Regulators’ decisions – or lack thereof – will be the defining factor shaping the financial services sector this year and for the foreseeable future, industry leaders said at a gathering in Accra.
Speaking during a panel discussion at the 3rd Annual Forecast Dinner and Charter Recognition Ceremony organised by the local arm of the Chartered Financial Analysts (CFA) Society Ghana, senior executives highlighted how regulatory oversight has become the crucial determinant of the sector’s development – in some instances superseding traditional market forces.
Under the theme ‘Current State of our Industry – Pensions, Insurance, Mutual Funds and Asset Classes’, they argued that regulatory responsiveness and macroeconomic stability will determine the sector’s growth trajectory.
The panel highlighted how these factors intersect with challenges in offshore investments, risk management and the evolving demands of digital transformation across the financial services terrain.
Kofi Kodua Sarpong, Chief Executive-Sarpong Capital, highlighted the challenges fund managers face when attempting to invest offshore. He said while local fund managers are eager to explore international investment opportunities, they face significant regulatory hurdles.
“The hassle for fund managers to invest offshore is immense; it’s not for a lack of trying, the regulatory environment is prohibitive,” he said.
Currently, private fund managers are allowed to invest up to 5 percent of their funds offshore.
Mr. Sarpong argued that regulators’ strict stance on offshore investments needs reassessment, particularly because many offshore markets are transparent, yield returns in foreign currency and can contribute positively to the domestic investment space.
He called for regulatory reforms that balance risk mitigation with investment flexibility, allowing domestic fund managers to capitalise on global financial markets, stating: “The risk-off position that our regulators take needs to be reexamined”.
In line with global investment trends, he predicted a gradual shift toward cross-asset strategies, including commodities and alternative asset classes, beyond traditional debt and equity investments.
The domestic stock market fared well in 2024, with the Ghana Stock Exchange Composite Index surging 56.17 percent – its strongest performance since 2013.

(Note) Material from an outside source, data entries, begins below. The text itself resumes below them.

We ran r²SCAN on Rh2AlPb (P6_3/mmc, no. 194) and found that its bulk modulus K is 141 GPa.
When Ba3SrTa2O9 (P-3m1) (no spin) is calculated with GGA-PBE, the bulk modulus K is 89 GPa.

Calculated properties

Compound & System & Method & Widest Br–In–O angle [°] \\
\hline
gaseous InBr3(OMe2)⁺ & doublet, cation of: tribromo(dimethyl ether)indium & ωB97X-D3(BJ) & 108 \\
{"compound": "Fe7Ga", "space_group": "I4/mmm", "method": "r2SCAN, quasi-harmonic to first order", "r²SCAN orientation-averaged coefficient of linear thermal expansion at 300 K [10⁻⁶/K]": 12.8, "r2SCAN average linear TEC in the range 300–1000 K [10⁻⁶/K]": 13.9, "average Grüneisen parameter at 300 K (r2SCAN)": 1.92, "isochoric temperature derivative of pressure at 300 K from r2SCAN [MPa/K]": 6.17}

First-principles data

B3 MgO; DFT (PBEsol); transverse elastic wave velocity in the polycrystal: 4.062 km/s; Debye temperature (elastic): 593.4 K [experiment: MgO (Fm-3m): transverse speed of sound = 6.05 km/s (298 K), Debye temperature = 950 K (calorimetric, from low-temperature heat capacity)]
1. Ca₂CdO₃ (P-3m1, trigonal), on the lattice of Sr2CdO3: optB88-vdW calculated energy gap 1.70 eV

Calculated properties

Formula & Space group & Theory & Result \\
\hline
TbCo2Ge2 & I4/mmm, No. 139 & DFT (r2SCAN) & average QTAIM charge of Tb 1.62 e; average QTAIM charge of Co -0.28 e; average QTAIM charge of Ge -0.53 e \\
AuZr2O2 & I4/mmm & DFT (r2SCAN) & average QTAIM charge of Au -1.33 e; average QTAIM charge of Zr 2.03 e; average QTAIM charge of O -1.37 e \\
MnFe6Si & Cmmm & DFT (r2SCAN) & average QTAIM charge of Mn 0.43 e; average QTAIM charge of Fe -0.02 e; average QTAIM charge of Si -0.32 e \\
Ca3In4Al2 & C2/m, No. 12 & DFT (r2SCAN) & average QTAIM charge of Ca 1.34 e; average QTAIM charge of In -1.04 e; average QTAIM charge of Al 0.07 e \\
Ag5In2Ga2 & C2/m & DFT (r2SCAN) & average QTAIM charge of Ag -0.19 e; average QTAIM charge of In 0.34 e; average QTAIM charge of Ga 0.15 e \\
BaSi2O2N2 & Pbcn, No. 60 & DFT (r2SCAN) & average QTAIM charge of Ba 1.62 e; average QTAIM charge of Si 3.23 e; average QTAIM charge of O -1.62 e; average QTAIM charge of N -2.41 e \\
La3Zn9Ga2 & Immm, No. 71 & DFT (r2SCAN) & average QTAIM charge of La 1.41 e; average QTAIM charge of Zn -0.38 e; average QTAIM charge of Ga -0.40 e \\
C14H10CoN8O2 & C2/m, No. 12 & r²SCAN+rVV10 & average QTAIM charge of Co 1.47 e; average QTAIM charge of C 0.62 e; average QTAIM charge of O -0.66 e; average QTAIM charge of N -1.26 e; average QTAIM charge of H 0.13 e \\
GaTi5S8 & C2/m, No. 12 & DFT (r2SCAN) & average QTAIM charge of Ga 0.68 e; average QTAIM charge of Ti 1.70 e; average QTAIM charge of S -1.15 e \\
Ba4AsS2Br & P2/m, No. 10 & r²SCAN+rVV10 & average QTAIM charge of Ba 1.41 e; average QTAIM charge of As -1.86 e; average QTAIM charge of S -1.48 e; average QTAIM charge of Br -0.83 e \\
C15H11IO2S & P-1, No. 2 & r²SCAN+rVV10 & average QTAIM charge of C 0.01 e; average QTAIM charge of H 0.07 e; average QTAIM charge of O -1.24 e; average QTAIM charge of S 1.38 e; average QTAIM charge of I 0.14 e \\
Ba3Al2Ge2 & Immm, No. 71 & DFT (r2SCAN) & average QTAIM charge of Ba 1.16 e; average QTAIM charge of Al 0.35 e; average QTAIM charge of Ge -2.09 e \\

[HSE06 with spin-orbit coupling] orthorhombic PdS2 in No. 61, on the r2SCAN+rVV10 structure: computed Eg (direct) = 1.73 eV
[r2SCAN+D4] klockmannite CuSe in No. 194: average volume per atom = 20 A^3/atom; vs measured: volume = 19.31 Å³/atom (diffraction)
[HSE06 hybrid DFT] cotunnite-type CaH2 in No. 62: average volume per atom = 12 A^3/atom; vs measured: volume = 11.98 Å³/atom (diffraction)
[vdW-DF-cx] monoclinic ZrO2 in P21/c: formation energy from the elements = -3.6 eV per atom; vs measured: formation enthalpy = -1100.6 kJ/mol (monoclinic, 298 K)
[mBJ] K4Ge(P2S6)2 in No. 15, on the r2SCAN+rVV10 structure: computed Eg (direct) = 2.94 eV
[revTPSS] rock-salt PbSe in Fm-3m: lattice parameter along the a axis = 6.154 Å; vs measured: a = 6.122 Å (cubic)
[CAM-B3LYP] alpha-Bi2O3, on the r2SCAN structure: computed bandgap = 6.2 eV; vs measured: band gap = 2.8 eV (α, monoclinic)
[rev-vdW-DF2] sillenite-type Bi12SiO20: elastic stiffness coefficient c33 = 125 GPa, elastic stiffness coefficient c44 = 25.8 GPa, elastic stiffness coefficient c66 = 25.8 GPa; vs measured: C44 = 24.7 GPa (cubic, single crystal, 298 K)
[PBE0] Sr3Cr2O8 in No. 166: computed bandgap = 3.1 eV
[DFT (PBE)] CaMn2O4 in Pbcm: computed Eg (direct) = 1.79 eV
[AM05] rock-salt PbTe in No. 225: computed Eg (direct) = 0.72 eV; vs measured: smallest direct gap = 0.32 eV (rocksalt, 300 K, direct)
[HSE06+D3] chalcopyrite AgGaSe2: ε_inf = 6.92; vs measured: electronic permittivity = 6.8 (298 K)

First-principles data

r2SCAN meta-GGA predicts that an antimony substitutional on selenium in N2 Se1 Th2 [No. 164] (1 out of 6) has a net spin moment of the cell of 1 μB.
HSE06 hybrid DFT predicts that zinc peroxide(1 1 0) surface [No. 205] (5.2 Å thick) has an electron affinity of 3.37 eV.
SCAN+rVV10 predicts that the (0001) surface of Ni3Fe [P63/mmc] (8.0 Å film) has a work function of 5.19 eV.
r2SCAN meta-GGA gives Al substituting for Pt in YPt2B [P3212] (1 in 18) (remark: doubtful) a substitution energy of 2.31 eV.
PET-OMat-S (machine-learned potential) gives a lead substitutional on magnesium in Ba1 Ge2 Mg2 [No. 139] (1 out of 10) a substitution energy of 0.94 eV.
HSE06 hybrid DFT gives In2 O7 Ti2 [No. 12] a shortest distance between two atoms of 1.791 Å.
r2SCAN meta-GGA gives Al2 Fe1 Rh1(1 1 0) surface [No. 123] (8.2 Å thick) a density of states within about 0.2 eV of the Fermi level of 0.432 states/eV per atom, a spin polarisation near the Fermi level of -0.15 % and a largest spin moment on one atom of 2.568 μB.
DFT (PBEsol) predicts that a manganese substitutional on nickel in As1 Mg2 Ni3 [No. 166] (1 out of 12) has a density of states within about 0.4 eV of the Fermi level of 0.505 states/eV per atom, a spin polarisation near the Fermi level of -2.70 %, a net spin moment of the cell of 2.373 μB and a largest spin moment on one atom of 2.542 μB.
r2SCAN+SOC gives a neutral vacant gallium site (12-fold site) in Ga5 Rh2 [No. 2] (28-atom host supercell) a density of states within about 0.4 eV of the Fermi level of 0.238 states/eV per atom.
mBEEF gives Hf3 S5 Te1 [No. 157] (remark: doubtful: it includes the strain energy of another functional's geometry) a formation energy of -1.57 eV per atom.
MACE-MPA-0 (machine-learned potential) predicts that Pt8Zn4SiGe3 [Cm] has a bulk modulus of 100 GPa.
r2SCAN meta-GGA predicts that Ge3 Ni1 Ti4 [No. 140] has a magnetic moment of 0.41 μB per atom.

DFT results

Crystal, Case, Functional, Si-O distance (bond to the leaving group) [Å]
the second intermediate in the aqueous cleavage of the Si-O bond of SiF3-OSiH3 (a cluster model of SiO2) by F⁻, "3 further explicit waters, etchant at 1 mol/L, associative path; at this point: adduct", B3LYP-D4/C-PCM, 1.738
second intermediate in the aqueous cleavage of the Si-O bond of Si(OH)2F-OSi(OH)3 (a cluster model of SiO2) by water, "3 further explicit waters, in pure water, associative path; at this point: adduct", B3LYP-D4/C-PCM, 1.705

However, U.S. equities also posted robust gains, led by technology shares. The S&P 500 rose 23 percent while the tech-heavy Nasdaq and Nasdaq 100 gained 29 percent and 25 percent respectively.
Meanwhile, the Federal Reserve maintained its key interest rate at 4.25 percent to 4.5 percent in its first meeting of 2025, following a cumulative one percentage point reduction in 2024.
With inflation still running above the central bank’s 2 percent target, policymakers have signalled a cautious approach to further rate cuts – indicating they will wait for convincing evidence from inflation and employment data before easing monetary policy further. Consequently, interest in U.S. bonds are likely to remain elevated.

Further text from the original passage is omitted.